[Rockhounds] Asteroid miners could use Earth's atmosphere to catch asteroids
Alan Silverstein
ajs at silgro.com
Wed Sep 26 13:34:02 PDT 2018
Well now Bryan, Stephen, destravlr, et al: Those are some interesting
and surprising reactions! I debated just letting this go, versus
noising up the group further with a somewhat-off-topic chat... Decided
on the latter, forgive me if this is not of interest to you:
> ...the Space Shuttle did not move at a relativistic 0.3 C but rather
> at a slightly lower speed of 0.00003 C...
Of course not -- methinks you misread that -- let me restate slightly
for greater clarity: A mass SIMILAR TO the Space Shuttle (nothing more
required), if sufficiently accelerated (I think the article used 0.3 c
as an example), would be a dangerous weapon.

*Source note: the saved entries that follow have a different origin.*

Estimates, from a fitted model

# ML-estimated elastic constant C11 [GPa]; ML-estimated Young's modulus [GPa]; ML-estimated Debye temperature [kelvins]; ML-estimated heat of formation [eV atom⁻¹]; ML-estimated thermal conductivity [W/(m K)]
FeMn5NdAs6 [P6/mmm, No. 191] is 139, 123, 320, -0.52, 3.3
MoTaV is 340, 185, 326, -0.11, 48
TmCl3O12 is 48.5, 37.3, 283, -0.62, 1.8
Co2CeB2C is 322, 236, 500, -0.53, 10
Al0.8Co6.32Mo0.088W0.792 is 281, 265, 460, -0.09, 19
Ti0.52In0.48 is 177, 151, 346, -0.23, 24
Na2TePIBr12 is 16.1, 12.2, 117, -0.66, 0.46
In2.4Hf0.4F1.6 is 83, 49.4, 181, -1.58, 12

Approximate values from a learned model for possibly hypothetical materials.

Within ML-r²SCAN, K2Li14Zr3O14 in Immm is found to have a predicted E_gap of 4.80 eV. a tetragonal Ag2 Be1 Ge1 S4(0 0 1) slab in I-4 was studied in ML-r²SCAN, where its ionization potential equals 5.96 eV. A single ruthenium impurity atom in cubic Ir in Fm-3m was studied in ML-r²SCAN, where its ΔH_sol (elemental solute reference) equals -0.16 eV. trigonal MnH13C16O6 in P3m1 was studied in ML-HSE06, where its predicted E_gap equals 3.89 eV. Within ML-HSE06 with spin–orbit coupling, InP/Hg0.5Cd0.5S on InP(001) (remark: this method failed a lab check) is found to have a conduction-band edge of Hg0.5Cd0.5S above that of InP of -0.67 eV. Within ML-r²SCAN+U and HSE06, monoclinic Hf1 O5 P1 Zn1 in C2/c is found to have a high-frequency dielectric constant ε∞ of 3.27. A neutral missing nitrogen atom in orthorhombic B5 C2 Li2 N3 in C222_1 (N-rich) was studied in ML-r²SCAN, where its E_form equals 7.00 eV. Within ML-r²SCAN+U, YTa2O5N in I222 (at 300 K) is found to have an isotopically pure lattice thermal conductivity of 3.18 W/(m·K). Within ML-r²SCAN, hexagonal C2 Ge3 Pd4 Sm5 in P6_3/mcm is found to have a bulk elastic modulus of 101 GPa. Ba2BiCoO5 in Ama2 was studied in ML-r²SCAN+U, where its E_form equals -2.08 eV/atom. monoclinic Mg1 O6 Sr5 in C2/m was studied in ML-r²SCAN, where its static relative permittivity equals 28.1. a tetragonal O2 S1 Y2(1 0 1) slab in I4/mmm (from the bulk band edges) was studied in ML-HSE06, where its ionization potential equals 4.65 eV. Within ML-r²SCAN with HSE06 band edges, Mg2Cu/AlGaN2(000-1) (remark: this method failed a lab check) is found to have an Ec − EF at the interface of 1.74 eV. rhombohedral As3 Cs1 O12 Zr2 in R-3c (at 300 K) was studied in ML-r²SCAN, where its isotopically pure lattice thermal conductivity equals 1.41 W/(m·K). tetragonal B2 Fe2 O15 Ta4 in P-4 was studied in ML-GW (G₀W₀@r²SCAN), where its predicted E_gap equals 2.04 eV. triclinic Au2 Ge1 O22 Se1 Ti7 in P-1 was studied in ML-r²SCAN, where its effective mass of a hole (m*h) equals 5.0 m_0.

Approximate values from a learned model (not first-principles results):

Within ML-r²SCAN, Ag7Al8LiTeS15 in C2/m is found to have a low-frequency dielectric constant of 9.5.
Al3CoFe in R3m was studied in ML-r²SCAN, where its modulus of elasticity in shear equals 93 GPa.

| formula | space group | method | result |
|---|---|---|---|
| CaNi2Al | R-3m | ML-DFT (r2SCAN) | hydrostatic bulk modulus 69 GPa |
| Ca5In2NS | P4/mmm | ML-r2SCAN+rVV10 | 33 component of the elastic stiffness tensor in Voigt notation 85 GPa |
| Sr3Er4O9 | R32 | ML-DFT (r2SCAN) | electron-polaron mass m<sub>pol</sub> 0.82 mₑ |
| SrY<sub>2</sub>O<sub>4</sub>(001) covered by GeAsSe(001) | - | ML-r2SCAN+rVV10 | shortest interatomic distance across the interface 2.80 Å |
| Y<sub>2</sub>CdIO<sub>6</sub> | #14 | ML-DFT (r2SCAN) | phonon band center 300 cm⁻¹ |
| TiRh<sub>2</sub>Ir | #123 | ML-DFT (r2SCAN) | universal elastic anisotropy index 0.54 |
| V<sub>4</sub>Fe<sub>2</sub>Au | #63 | ML-DFT (r2SCAN) | unscreened Drude plasma frequency ħω_p 3.03 eV |
| Ni<sub>7</sub>HgPd<sub>7</sub>S<sub>15</sub> | #139 | ML-DFT (r2SCAN) | imaginary dielectric function ε<sub>2</sub>(633 nm) 16.6 |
A fitted model's guesses for real and hypothetical materials (not calculations):

[ML-r²SCAN] Ag6 Au18 In6 Mg17 Mn3 (I-4c2): estimated energy gap = 0.00 eV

Neural-network predictions for known or invented materials (not first-principles results).

[ML-r2SCAN] Y3Co/ZrO2 (remark: a learned potential made the glass): unrelaxed Wad = 4.3 J m⁻²
[ML-r2SCAN+rVV10] Rh(001)/molybdenum disilicide-structured MoSi2(001) interface (remark: this method failed a lab check): work of separation (WoS) = 5.4 J m⁻²
[ML-r2SCAN] RbSOF3 (P1): compression modulus = 14 GPa
[ML-r2SCAN] FeNi12Sn3 (P4/mmm): Drude plasma frequency = 2.5 eV
[ML-r2SCAN] Mg4Pd2CuAu (R-3m, #166): compression modulus = 95 GPa
[ML-r2SCAN] ScB12/BAs(001) metal-semiconductor junction: specific interface energy γi = 1.7 J m⁻²
[ML-r2SCAN] Zn2Sn2Sb3P (C2), (40-1) surface: surface energy σ = 0.6 J m⁻²
[ML-r2SCAN+rVV10] Fm-3m Cu(110) on Pmc21 ScAlN2(110) [wurtzite (10-10)], fit 3 (remark: this method failed a lab check): work of interfacial separation = 2.0 J m⁻²
[ML-r2SCAN with HSE06 band edges] Rh2Sb/4H-SiC(000-1) metal-semiconductor junction (remark: this method failed a lab check): n-type Schottky barrier = 1.2 eV
[ML-r2SCAN] crystalline Hf3TiN4/HfSiO4, with 2 interfacial O atoms per nm² (remark: a learned potential made the glass; this method failed a lab check): Φm,eff = 4.1 eV
[ML-r2SCAN] VGe2/AlGaN2(10-10) metal-semiconductor junction: specific interface energy γi = 1.8 J m⁻²
[ML-r2SCAN with HSE06 band edges] KNaLaNbO5 (P4/nmm), W on Nb's site (remark: further charges may be stable): trap level Et − Ev (+/0) = 4.1 eV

Estimates, from a fitted model

ML-estimated Debye temperature [kelvins]:
Bi2NiPt: 180
Ca6Ti3ZnPdO15: 516
GdGaCu4: 319
ErMgGa (P-62m): 331
Ta1.1Ru0.9: 319
V0.97Sb1.97Pb0.03: 254
Pd2Se2O: 206
Cs0.98Rb0.02AuC2: 150
LaSi2B2 (I4/mmm): 537
KI0.9Br0.1O2F2: 203
TlPd5Pt: 242
Cr2AlO: 515
CeCo2B2C (I4/mmm): 498
Ag3Sn0.98Pb0.02: 202
La0.98Ce0.02Os2Al9.74: 393
AuC2: 258
MgMn2Sb: 281
Ti2Mn3Ag9As7: 216
YbMgCr5O10 (P21/c): 565
BaSbSe3: 177
SrBe2P2 (P-3m1): 515
BaSn2Sb2: 196
EuAsPt3: 183
Ce2CoS4: 295
GdB2: 559
MgIr12: 390
NiB2Si2O8: 810
CuRh2Se3.78Te0.22: 194
Ca0.71Eu0.29Ga2: 287
SrNiB3 (I4mm): 560
Fe3Lu2P5: 442
SiNiIr2 (Fmmm): 295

Predictions of a model fitted to DFT for known or invented materials (not simulated directly).

When Ta2AlGe5 (P4/mmm) is calculated with ML-PBEsol, the room-temperature resistivity is 22.9 μΩ cm. We ran ML-PBEsol+SOC on BaZn5 (P6/mmm) and found that its room-temperature resistivity is 30.4 μΩ cm. When Pt3Sn2Bi (P2/m) is calculated with ML-PBEsol, the room-temperature resistivity is 12.6 μΩ cm. We ran ML-r²SCAN on Ti3GaC (Pm-3m) and found that its room-temperature resistivity is 46.3 μΩ cm. When FeSi6Tc (I4/mmm) is calculated with ML-r²SCAN, the room-temperature resistivity is 30.5 μΩ cm. When Ir2Al9 (Cm) is calculated with ML-PBEsol, the room-temperature resistivity is 41.2 μΩ cm. We ran ML-r²SCAN on Y3Ni20As6 (Fm-3m) and found that its room-temperature resistivity is 75 μΩ cm. We ran ML-r²SCAN on FeMg3 (C2/m) and found that its room-temperature resistivity is 26.8 μΩ cm.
CoNiRhIr intermetallic in Imm2, orthorhombic was studied in ML-r2SCAN meta-GGA, where its formation energy equals 0.03 eV per atom.
Na7Ho7Ga2Ge7O31 in Pnma was studied in ML-r2SCAN meta-GGA, where its bulk modulus equals 109 GPa.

Properties predicted by machine learning for materials that may not exist (not calculations)

We ran ML-r²SCAN on Be2SrO3 (space group #70) and found that its hole mass is 2.19 mₑ.
We ran ML-r²SCAN+rVV10 on IrTe7Se32 (space group #1) and found that its hole mass is 3.3 mₑ.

Values estimated by a neural network for materials that may not exist:

Calculations on orthorhombic CaEr2O4 in Pnma with ML-r2SCAN yield a Debye temperature from the mean lattice vibrational frequency of 563 K.

With ML-r2SCAN, we obtain for orthorhombic YTaIr2Sb2 in Pmn21 a Debye temperature from the mean lattice vibrational frequency of 281 K.

Calculations on YBi(AsO4)2 in I-4m2 with ML-r2SCAN yield a Debye temperature from the mean lattice vibrational frequency of 711 K.

With ML-r2SCAN+rVV10, we obtain for orthorhombic AtI3 in Cmc21 a Debye temperature from the mean lattice vibrational frequency of 135 K.

With ML-r2SCAN, we obtain for Li4Ag8Te3S15 in C2/c a Debye temperature from the mean lattice vibrational frequency of 330 K.

With ML-r2SCAN+rVV10, we obtain for monoclinic Sc2CdCu2SnTe7 in Pm a Debye temperature from the mean lattice vibrational frequency of 223 K.

With ML-r2SCAN+rVV10, we obtain for orthorhombic ScSBr in Pnma a Debye temperature from the mean lattice vibrational frequency of 365 K.

With ML-r2SCAN+rVV10, we obtain for monoclinic Bi8SbAs7Se32 in C2/m a Debye temperature from the mean lattice vibrational frequency of 230 K.

Calculations on CsH14C16Br2NO11 in P-1 with ML-r2SCAN+rVV10 yield a Debye temperature from the mean lattice vibrational frequency of 1860 K.

Calculations on tetragonal Hf2TiNi4Bi2Sb2 in I-42m with ML-r2SCAN yield a Debye temperature from the mean lattice vibrational frequency of 313 K.

Calculations on hexagonal ordered Sr0.5Ca0.5Se in P63/mmc with ML-r2SCAN+rVV10 yield a Debye temperature from the mean lattice vibrational frequency of 263 K.

With ML-r2SCAN+rVV10, we obtain for RbLi2(OH)3 in P21/m a Debye temperature from the mean lattice vibrational frequency of 1494 K.

With ML-r2SCAN, we obtain for cubic ZrRu3P in Pm-3m a Debye temperature from the mean lattice vibrational frequency of 379 K.

Calculations on La4H12C9Se3O24 in Pnnm with ML-r2SCAN yield a Debye temperature from the mean lattice vibrational frequency of 1460 K.

With ML-r2SCAN, we obtain for monoclinic CaMgGaTaO6 in Pc a Debye temperature from the mean lattice vibrational frequency of 699 K.

With ML-r2SCAN, we obtain for monoclinic Ho2GeO5 in C2/c a Debye temperature from the mean lattice vibrational frequency of 673 K.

# Learned estimates of DFT results for materials that may not exist (not simulated directly)

Calculations on KHgF3(100)/monoclinic BiVO4(010) with ML-r2SCAN+rVV10 with HSE06 band edges yield a conduction band offset of KHgF3 with respect to BiVO4 of -1.05 eV.
Calculations on CeO2(110)/AgCoO2(10-10) with ML-r2SCAN+rVV10 with HSE06 band edges yield a conduction band offset of CeO2 with respect to AgCoO2 of -0.07 eV.
With ML-r2SCAN+rVV10 with HSE06 band edges, we obtain for TaVO5(101)/Xe(111), fit 2 a conduction band offset of TaVO5 with respect to Xe of -4.43 eV.
With ML-r2SCAN+rVV10 with HSE06 band edges, we obtain for SrCaSn(001)/RbHoO2(0001) (remark: 4f levels left out) a conduction band offset of SrCaSn with respect to RbHoO2 of -3.92 eV.
With ML-r2SCAN+rVV10 with HSE06 band edges, we obtain for c-BN(110)/Rb2S5(001) a conduction band offset of BN with respect to Rb2S5 of 1.19 eV.
Calculations on YScO3(001)/Te(10-10) with ML-r2SCAN+rVV10 with HSE06 band edges yield a conduction band offset of YScO3 with respect to Te of 3.79 eV.
Calculations on KLaO2(10-14)/WSe2(0001) with ML-r2SCAN+rVV10 with HSE06 band edges yield a conduction band offset of KLaO2 with respect to WSe2 of 3.52 eV.
Calculations on BaO(100)/AlGaN2(100) [wurtzite (11-20)] with ML-r2SCAN+rVV10 with HSE06 band edges yield a conduction band offset of BaO with respect to AlGaN2 of -2.13 eV.
Calculations on F-43m GaAs(100) on P-3m1 BaMg2Sb2(0001) with ML-r2SCAN+rVV10 with HSE06 band edges yield a conduction band offset of GaAs with respect to BaMg2Sb2 of 0.30 eV.
Calculations on P213 FeSi(100) on Fd-3m MgSc2S4(110) with ML-r2SCAN+rVV10 with HSE06 band edges yield a conduction band offset of FeSi with respect to MgSc2S4 of 0.09 eV.
Calculations on Fm-3m NaI(100) on I222 Ag2BaSnSe4(001) with ML-r2SCAN+rVV10 with HSE06 band edges yield a conduction band offset of NaI with respect to Ag2BaSnSe4 of 1.92 eV.
With ML-r2SCAN+rVV10 with HSE06 band edges, we obtain for SrIn2P2(10-10)/AgI(110) a conduction band offset of SrIn2P2 with respect to AgI of 0.67 eV.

Estimates, from a fitted model

# ML-estimated volume per atom [Å³/atom]; ML-estimated highest zone-centre phonon frequency [THz]; ML-estimated room-temperature thermal conductivity [W/(cm K)]; ML-estimated coefficient of linear thermal expansion [10⁻⁶ K⁻¹]; ML-estimated formation energy [eV/atom]
Cs2TaCuSe4: 33.6 8.7 0.0076 24.8 -1.1
Nd3V2N6: 13.40 22 0.075 10.3 -1.5
HoBrO (space group P4/nmm, no. 129): 19.78 16 0.034 17.1 -3.3
Cu0.8Ni0.2S2O6F2: 13.49 43 0.023 18.6 -1.5
Li3P2H10CO11F2: 9.58 93 0.011 26.5 -1.7
TmFeTe3: 26.5 6.2 0.011 14.7 -0.8
CClKO3Sr: 18.06 43 0.016 20.7 -2.4
O7PRb5V: 18.97 31 0.0077 23.9 -2.4
BaSmCuSe3: 26.2 5.7 0.011 14.6 -1.8
Mn0.92Na0.08SbAu: 21.7 5.6 0.066 13.3 -0.20
Y6S4BrN3: 21.1 16 0.030 9.2 -2.2
YPbCSCl: 22.2 33 0.019 15.1 -1.2
YbGeS3: 22.0 12 0.017 11.8 -1.3
La5CuPb3: 31.2 4.4 0.013 14.1 -0.66
SrRhSO6: 12.93 31 0.033 11.2 -1.8
CeB2Ir2Si: 14.14 23 0.048 7.4 -0.8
ML-r²SCAN predicts that a-Co0.83Lu0.1Ta0.07 (remark: a learned potential made the glass) has a density of 10.31 g/cm³.

ML-r2SCAN+rVV10 predicts that non-crystalline Nb0.61Si0.22B0.17O2.22 (remark: a learned potential made the glass) has a density of 3.45 g/cm³.

ML-r2SCAN+rVV10 gives non-crystalline Se0.54As0.29Ga0.17 (remark: a learned potential made the glass) a density of 4.58 g/cm³.

ML-r2SCAN+rVV10 predicts that non-crystalline Hf0.56Zr0.17Y0.16Al0.11O1.86 (remark: a learned potential made the glass) has a density of 7.60 g/cm³.

ML-r2SCAN+rVV10 predicts that amorphous Sb33Ga22Te45 (remark: a learned potential made the glass) has a density of 5.68 g/cm³.

ML-r2SCAN+rVV10 predicts that a-In19.1Si15.7Ca2.6O62.6 (remark: a learned potential made the glass) has a density of 4.70 g/cm³.

ML-r2SCAN+rVV10 gives non-crystalline silicon phosphorus oxynitride (Si0.92P0.08O1.484N0.371) (remark: a learned potential made the glass) a density of 2.42 g/cm³.

ML-r2SCAN+rVV10 gives non-crystalline silicon titanium magnesium oxynitride (Si0.75Ti0.13Mg0.12O1.298N0.388) (remark: a learned potential made the glass) a density of 2.73 g/cm³.

ML-r2SCAN+rVV10 predicts that amorphous Al56Se30Ga14 oxide (remark: a learned potential made the glass) has a density of 3.87 g/cm³.

ML-r2SCAN+rVV10 gives non-crystalline Ta0.38Hf0.33Si0.29O2.19 (remark: a learned potential made the glass) a density of 6.46 g/cm³.

ML-r2SCAN+rVV10 gives non-crystalline In0.64Bi0.25Ti0.11O1.55 (remark: a learned potential made the glass) a density of 7.09 g/cm³.

ML-r2SCAN+rVV10 gives non-crystalline S0.44Ge0.24Se0.19Sb0.13 (remark: a learned potential made the glass) a density of 3.61 g/cm³.

ML-r2SCAN+rVV10 predicts that amorphous Si68B23P9 oxide (remark: a learned potential made the glass) has a density of 2.15 g/cm³.

ML-r2SCAN+rVV10 gives amorphous As35Hf7Ge14Te44 (remark: a learned potential made the glass) a density of 5.51 g/cm³.

ML-r²SCAN gives a-Ni0.67Zr0.33 (remark: a learned potential made the glass) a density of 8.12 g/cm³.

ML-r2SCAN+rVV10 gives non-crystalline Ge0.46Sb0.2S0.18Se0.16 (remark: a learned potential made the glass) a density of 4.82 g/cm³.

- a-Co0.71Y0.11Fe0.09B0.09: ML-r2SCAN (remark: a learned potential made the glass; the modulus is about 15% above a fully relaxed glass's) Young modulus 122 GPa
- La3Sc7Zn2CuCl3O16 (space group P-1, #2): ML-r2SCAN electronic contribution to the dielectric constant 4.36
- Sc3SbO7 (space group Cmcm, #63): ML-r2SCAN electronic contribution to the dielectric constant 4.40
- melt-quenched amorphous Al0.66Y0.19P0.15O1.65: ML-r2SCAN with HSE06's shift (remark: a learned potential made the glass; this method failed a lab check) predicted optical band gap Eg from the Tauc plot 6.23 eV
- amorphous Sc93Pb7 oxide: ML-r2SCAN+rVV10 (remark: a learned potential made the glass) density ρ 4.36 g/cm^3
- CoRu5Al6 (space group P6222, #180): ML-r2SCAN bulk modulus B0 208 GPa
- LiCa7Pt24O48 (space group Cmmm): ML-HSE06 predicted energy gap 0.00 eV
- LiSmCu2P2 (space group P-3m1, #164): ML-r2SCAN shear modulus of elasticity 63 GPa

ML estimates for real and hypothetical materials.

Ge$_2$IrLa$_3$ (space group Pnma) by ML-r2SCAN => bulk modulus of elasticity 64 GPa
BiIMnSe$_2$ (space group Pbca) by ML-r2SCAN+rVV10 => bulk modulus of elasticity 33 GPa
In5P3Te3 (space group Cm) by ML-r2SCAN => bulk modulus of elasticity 43 GPa
PbPtSe$_4$Tl$_2$ (space group I$\bar{4}$2m) by ML-r2SCAN+rVV10 => bulk modulus of elasticity 35 GPa
Cu$_2$Ge (space group Immm) by ML-r2SCAN => bulk modulus of elasticity 124 GPa
As$_2$Ca$_2$CoCu (space group P$\bar{6}$m2) by ML-r2SCAN => bulk modulus of elasticity 66 GPa
CaCu$_8$Zn$_4$ (space group I4/mmm) by ML-r2SCAN => bulk modulus of elasticity 112 GPa
Ga$_2$Mg$_4$Sr$_3$ (space group C2/m) by ML-r2SCAN => bulk modulus of elasticity 27 GPa
N$_{13}$Nb$_{12}$ (space group C2/m) by ML-r2SCAN => bulk modulus of elasticity 306 GPa
Fe$_2$O$_9$Rh$_2$Sb$_2$ (space group Pbam) by ML-r2SCAN => bulk modulus of elasticity 99 GPa
Pt2GaRhO8 (space group Cmmm) by ML-r2SCAN => bulk modulus of elasticity 236 GPa
InIrZn (space group Pnma) by ML-r2SCAN => bulk modulus of elasticity 144 GPa
Al2CaO (space group R3m) by ML-r2SCAN => bulk modulus of elasticity 71 GPa
F$_9$KMo$_3$ (space group P$\bar{3}$1m) by ML-r2SCAN+U => bulk modulus of elasticity 27 GPa
In$_4$P$_3$Sb (space group Amm2) by ML-r2SCAN => bulk modulus of elasticity 60 GPa
GeNi$_4$Pt$_3$Ti$_6$Zr$_2$ (space group P2$_1$/m) by ML-r2SCAN => bulk modulus of elasticity 170 GPa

> I'm sure this is a case of not engaging brain before putting fingers
> in gear...
OK, but were you referring to me or to yourself? (grin)
> Wouldn't it be easier and more cost effective to fix problems on our
> own planner [planet] than plan trillions of dollars and generations
> too attempt to teraform mars?
...
> These pie in the sky, so to speak, proposals are simply like many of
> DARPA's experiments. Fund some of them that may work; others are only
> attempts to expand bank accounts...
It saddens me to encounter this kind of lack of vision and enthusiasm,
along with either-or thinking. I think if we were smart and cooperative
enough, we could fix a lot of problems here on Earth AND expand off the
planet in a hurry too! But we'll never "fix all our existing problems
first," and we don't NEED to. The universe is inconceivably vast and
full of resources just waiting for our imperfect selves. Until proven
otherwise, we frail humans are all the universe has to "I" itself
(thanks Alan Watts), making us incredibly precious, warts and all.
Plus, BECAUSE we have so many problems and inefficiencies, we need an
INSURANCE POLICY! Mars or interplanetary living is an INSURANCE POLICY.
"If you don't survive, you don't do anything else." Terraforming Mars
wouldn't be an end unto itself, it would be a stepping stone toward
greater survival and mastery.
Plus: I'm sure there are a lot of VERY COOL rocks and minerals on Mars
just waiting for us! (grin)
> I doubt we'd ever be able to give it a real atmosphere but I'm just a
> mountain hick.
I'm pretty sure there's enough frozen water (and other necessary
elements) floating around the solar system to make it happen, out in the
Oort cloud if not closer. Just need enough time and patience.